Thayer School and computer science plan to seamlessly integrate their programs in their new 160,000-gross-square-foot building, which will occupy land now used for parking. Linked to MacLean Engineering Sciences Center, the new building will architecturally express the spatial and programmatic intermixing of engineering, computer science, and entrepreneurship, with open vistas, fully shared facilities, and thematic rather than departmental groupings. Classrooms, project rooms, labs, and offices will be thoughtfully interspersed, continuing a proven Thayer School strategy for sparking collaboration and fostering a keen sense of community.

New building graphic

Thematic research neighborhoods will unite computer science and engineering faculty and students working on innovations in advanced materials, biotechnology,emerging technologies, energy technology, machine Intelligence, mobile X, and security and privacy. A new electron microscope center will be located in the building to support research.

The new building will feature spaces for active learning, including project labs, maker spaces, a Technology-Enabled Active Learning (TEAL) classroom, and the Digital Arts, Leadership & Innovation (DALI) Lab. Complementing Thayer’s existing project design labs and machine shop, these new flexible spaces will allow more courses to feature hands-on design, fabrication, and problem-solving experiences, giving computer science and engineering majors—and students from across Dartmouth’s curricular spectrum—an unsurpassed environment for learning by doing.

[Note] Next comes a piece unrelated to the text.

DFT results

triclinic ScSeS(100) in #2 (11.2 Å thick film) was studied in r²SCAN (remark: doubtful: the k-mesh, or the interpolation on it, may be too coarse), where its electron affinity equals 4.17 eV. rhombohedral In₄P₃Sb(112̄0) in #160 (10.7 Å thick film) was studied in SCAN+rVV10, where its electron affinity equals 4.09 eV. orthorhombic Fr₂Te₃(110) in #36 (20.8 Å thick film) was studied in r²SCAN, where its electron affinity equals 3.10 eV. Within PBEsol+D3, a nanosheet of monoclinic Sn₂S₃Se in #8 (1 ML) (remark: doubtful) is found to have an electron affinity of 5.28 eV. Within PBEsol, tetragonal SnPb₃Se₄(100) in #139 (15.2 Å thick film) is found to have an electron affinity of 3.91 eV. Within HSE06, the (001) surface of LuInO3 in Pnma (10.8 Å film) is found to have an electron affinity of 3.62 eV. Within PBEsol, monoclinic Na₄RbI₅(010) in #12 (9.3 Å thick film) is found to have an electron affinity of 2.26 eV. Within HSE06, the (11-20) surface of InAl3As2Sb2 in R3m (6.4 Å film) is found to have an electron affinity of 4.67 eV. tetragonal CoCaF₄(001) in #88 (10.9 Å thick film) was studied in PBEsol+U, where its electron affinity equals 3.25 eV. tetragonal BiAlSr₂O₆(100) in #87 (11.1 Å thick film) was studied in r²SCAN, where its electron affinity equals 5.54 eV. Within r²SCAN, tetragonal AuAgFr₂Cl₆(100) in #139 (10.9 Å thick film) is found to have an electron affinity of 5.24 eV. Within rSCAN, a nanosheet of monoclinic VTeI in #11 (1 ML) is found to have an electron affinity of 4.56 eV. Within PBEsol, a sheet of Ca2MnI6 is found to have an electron affinity of 3.98 eV. Within r²SCAN, monoclinic VCoO₄(001) in #12 (11.8 Å thick film) is found to have an electron affinity of 5.58 eV. Within r²SCAN, anticotunnite lithium oxide(010) (6.2 Å thick film) is found to have an electron affinity of 1.00 eV. Within r2SCAN+D3(BJ), orthorhombic MgBa₃Ge₂(010) in #72 (7.7 Å thick film) is found to have an electron affinity of 1.62 eV.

Entrepreneurial resources will also be integrated into the building. The Center for Entrepreneurship, previously known as the Dartmouth Entrepreneurial Network will move from its current location near the Hopkins Center. The move to the new building will allow students and faculty to benefit from entrepreneurial expertise at Tuck School of Business and at Thayer—where a third of the engineering faculty have already founded companies that are turning research findings into applied technologies to improve the lives of people worldwide.

The increased space will enable student and faculty growth. The tenure-track engineering faculty will increase from 35 to 70 and the computer science faculty from 18 to 27 over the next 10 years to build the capacity to educate all undergraduates and many more graduate students.

The transformation of the west end of campus will also include new programs at Tuck School of Business and construction of the Arthur L. Irving Institute for Energy and Society between Tuck and Thayer.

The overarching goal of The Call to Lead is to expand Dartmouth’s commitment to creating positive, global change. “We will strengthen our ability to educate future leaders who possess an array of cross-disciplinary skills and an unrivaled ability to study complex problems from multiple perspectives,” says Dartmouth President Phil Hanlon ’77.